Synergy News & Blog: London Office
An Alternative to Collateral Warranties? – The Contracts (Rights of Third Parties) Act
On 2 February 2017 Michael Chilton from EMW Law LLP visited our Hemel Hempstead office and delivered an insightful talk on the Contracts (Rights of Third Parties) Act 1999 to our team. I am delighted to share with you a summary of this engaging and informative session on our blog.
“The Contracts (Rights of Third Parties) Act 1999 came into force in 2000. The Act enables a third party to a contract to enforce some of the terms (subject to certain rules) and provides an efficient alternative to collateral warranties or assignment.
For example, that could include a right for a vendor to enforce a term of:
- A professional appointment entered into between the employer and its consultant i.e. architect, engineer, quantity surveyor
- A building contract entered into between the employer and its contractor
What does the Act say?
Section 1 of the Act provides that a third party to the contract is able to enforce a term of the contract if:
- The contract expressly provides that the third party has the right to do so
- The term of the contract purports to confer a benefit on the third party unless, on a proper construction of the contract, it appears that the parties did not intend the contract to be enforceable by the third party
- The third party is expressly identified in the contract by name, as a member of a class or as answering a particular description. It is worth noting that the specific name of the third party need not necessarily be in existence when a contract is entered into so a class is acceptable at this stage
How are the third party rights created?
The contract or appointment is drafted to include a number of key items. This includes a clause or clauses which confirms that a third party may enforce and either a standalone schedule of third party rights (which is similar to the requirements of a collateral warranty) or a schedule identifying the clauses in the underlying contract which the third party may enforce or standard provisions within the contract.

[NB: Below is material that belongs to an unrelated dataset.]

0.3298, 0.1579, 0.5721], ["P", 0.2216, 0.5603, 0.5676], ["O", 0.874, 0.1049, 0.5687], ["O", 0.0167, 0.3156, 0.9379], ["Al", 0.1334, 0.4859, 0.7756], ["O", 0.0421, 0.979, 0.9061], ["O", 0.2424, 0.4876, 0.6047], ["O", 0.6253, 0.6984, 0.5386], ["O", 0.823, 0.0587, 0.9421], ["O", 0.5676, 0.6445, 0.4637], ["Al", 0.4711, 0.0032, 0.9539], ["O", 0.8157, 0.6597, 0.5642], ["Al", 0.8943, 0.318, 0.8619], ["Al", 0.2442, 0.4662, 0.4861], ["O", 0.0446, 0.3229, 0.8584], ["P", 0.6437, 0.2913, 0.7161], ["P", 0.9528, 0.4075, 0.6166], ["O", 0.9794, 0.6266, 0.9389], ["O", 0.2336, 0.2105, 0.647], ["O", 0.7217, 0.229, 0.5587], ["O", 0.8855, 0.3116, 0.6014], ["Al", 0.682, 0.0926, 0.7685], ["Al", 0.8614, 0.3581, 0.9376], ["P", 0.6336, 0.5251, 0.8534], ["P", 0.9848, 0.7519, 0.666], ["P", 0.7505, 0.7979, 0.9206], ["O", 0.2733, 0.5009, 0.5338], ["O", 0.6576, 0.1701, 0.7249], ["O", 0.1845, 0.5813, 0.4632], ["O", 0.8205, 0.2535, 0.9014], ["Al", 0.6083, 0.3734, 0.9254], ["O", 0.75, 0.5707, 0.8531], ["O", 0.1682, 0.1462, 0.9714], ["O", 0.8072, 0.8229, 0.4649], ["P", 0.597, 0.9369, 0.8807], ["O", 0.504, 0.806, 0.7165], ["Al", 0.0148, 0.0904, 0.5655], ["O", 0.5671, 0.1018, 0.8021], ["O", 0.3054, 0.9933, 0.6285], ["O", 0.764, 0.539, 0.4953], ["Al", 0.6275, 0.3158, 0.5339], ["O", 0.1153, 0.5075, 0.8943], ["Al", 0.2587, 0.1694, 0.9328], ["O", 0.9611, 0.1699, 0.7681], ["Al", 0.7323, 0.1435, 0.9152], ["Al", 0.4205, 0.9322, 0.6121], ["Al", 0.5193, 0.9734, 0.5303], ["O", 0.4541, 0.6939, 0.774], ["O", 0.1057, 0.5916, 0.5619], ["O", 0.4546, 0.2101, 0.6383], ["O", 0.601, 0.4981, 0.812], ["O", 0.6634, 0.3655, 0.7512], ["O", 0.0267, 0.5344, 0.8064], ["O", 0.4339, 0.5608, 0.6232], ["O", 0.2453, 0.4922, 0.9544], ["O", 0.8646, 0.4002, 0.4528], ["O", 0.4574, 0.0678, 0.4974], ["O", 0.1937, 0.7078, 0.92], ["O", 0.0664, 0.973, 0.5441], ["O", 0.8569, 0.37, 0.5236], ["O", 0.6619, 0.8265, 0.8883], ["O", 0.3996, 0.545, 0.8179], ["O", 0.778, 0.8894, 0.5315], ["Al", 0.3397, 0.4159, 0.9268], ["Al", 0.3411, 0.7946, 0.5588], ["Al", 0.8775, 0.5911, 0.9036], ["O", 0.2687, 0.6583, 0.6663], ["Al", 0.4577, 0.1919, 0.8161], ["O", 0.0757, 0.7288, 0.6948], ["O", 0.2932, 0.659, 0.5785], ["Al", 0.82, 0.4269, 0.6932], ["O", 0.2028, 0.1952, 0.8257], ["P", 0.4242, 0.3255, 0.7388], ["P", 0.0972, 0.8514, 0.5394], ["O", 0.5469, 0.8708, 0.4945], ["O", 0.6989, 0.8335, 0.6073], ["O", 0.64, 0.2974, 0.484], ["O", 0.6965, 0.8922, 0.6768], ["O", 0.7682, 0.2248, 0.7867], ["O", 0.7118, 0.3323, 0.6825], ["O", 0.2176, 0.9433, 0.9435], ["Al", 0.1264, 0.5889, 0.9402], ["Al", 0.5233, 0.7314, 0.5021], ["O", 0.9325, 0.891, 0.9783], ["O", 0.9376, 0.6306, 0.859], ["O", 0.7287, 0.7381, 0.738], ["O", 0.2196, 0.0718, 0.887], ["O", 0.8804, 0.3669, 0.7355], ["O", 0.3555, 0.4107, 0.4602], ["O", 0.2044, 0.838, 0.5614], ["Al", 0.5294, 0.9607, 0.7941], ["Al", 0.6427, 0.8482, 0.721], ["P", 0.6681, 0.9284, 0.6352], ["Al", 0.1201, 0.2379, 0.5], ["Al", 0.8686, 0.2536, 0.5551], ["Al", 0.0713, 0.5818, 0.8522], ["O", 0.8752, 0.3425, 0.9886], ["O", 0.4695, 0.3759, 0.9451], ["O", 0.2689, 0.2172, 0.5002], ["O", 0.7229, 0.4322, 0.9487], ["O", 0.3772, 0.7358, 0.5112], ["Al", 0.9982, 0.2758, 0.7347], ["O", 0.1996, 0.8699, 0.877], ["P", 0.2295, 0.7439, 0.8805], ["O", 0.0049, 0.7788, 0.5548], ["Al", 0.211, 0.6748, 0.7103], ["Al", 0.1057, 0.3638, 0.9031], ["O", 0.7328, 0.0313, 0.6245], ["O", 0.4092, 0.3832, 0.5897]]}, "definitions": "The barrier for holes is the channel's valence edge less the insulator's, and that for electrons is the insulator's conduction edge less the channel's. By our own rule, the glass's valence edge passes over one filled level for every 20 anions, which in oxides usually puts it 0.2 to 0.7 eV under the highest, and with nitrogen can put it further. Its conduction edge passes over up to as many empty levels that are spread over fewer than ten atoms.", "run_times": ["r²SCAN and HSE06 on the channel's crystal in our DFT code (8 atoms): 52 s on 16 vCPUs (AMD EPYC).", "melt, quench and vibrations of the glass with PET-MAD, 6 runs (112 atoms): 2,508 to 2,716 s each on 4 vCPUs (AMD EPYC).", "r²SCAN relaxation of the glass in our DFT code, 6 runs (112 atoms): 93 to 296 s each on 16 vCPUs (AMD EPYC, Intel Xeon).", "levels of the glass in our DFT code, once with HSE06 and twice with dielectric-dependent PBE0, 6 runs (112 atoms): 156 to 320 s each on 16 vCPUs (AMD EPYC).", "melt and quench of the insulator on the channel with PET-MAD, 10 runs (279 atoms): 1,210 to 2,333 s each on 16 vCPUs (AMD EPYC).", "r²SCAN relaxation of the stack in our DFT code, 10 runs (279 atoms): 258 to 650 s each on 16 vCPUs (AMD EPYC, Intel Xeon)."]}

Items you will typically see within a schedule will include:
- Assignment rights- Please note if a contract is silent on assignment it can be by default assigned as many times as required, it is therefore usual to specify a limit on this in the schedule
- Compliance with the underlying contract
- Duty of skill and care obligations
- Limitations on liability
- Deleterious materials
- Copyright License
- PI Insurance
- Step in –Funders/ employers only
Whichever option is adopted the benefits should be consistent with the remainder of the contract i.e. the schedule should mirror the clauses that appear in the main contract.
Once finalised a notice is served to the contractor, consultant or sub-contractor confirming that the rights have been created and this form of notice is contained in the underlying contract.
What should I watch out for?
Things to watch when using the Third Party Act are that section 2 of the Act can prevent the parties to a contract from withdrawing or amending its terms once the third party rights are created i.e. nothing can be changed without the permission of the third party. However this obstacle can be easily overcome by adding an additional clause which allows the parties to rescind or vary the contract without the consent of the third party.
The other area which can cause problems is step in rights. Third Party Rights can only grant rights to a beneficiary but not create obligations. Most step in rights contain an obligation on the third party to pay any outstanding monies. This can be rectified by the inclusion of a clause that states that the step in right is only enforceable subject to certain conditions i.e. a funder can only step in and take over a contract once they have paid the outstanding costs applicable at the time of the step in. Please note that this solution has not yet been tested in the courts.
So, what are the benefits?
Although Collateral Warranties are still preferred by funders and considered the safer option the use of the Contracts (Rights of Third Parties ) Act does offer some attractive benefits. The use of the act is cheaper than the alternative and expedites time as there is less paperwork. Once the notice has been served no further action is required. It is also equally effective provided the drafting is correct.”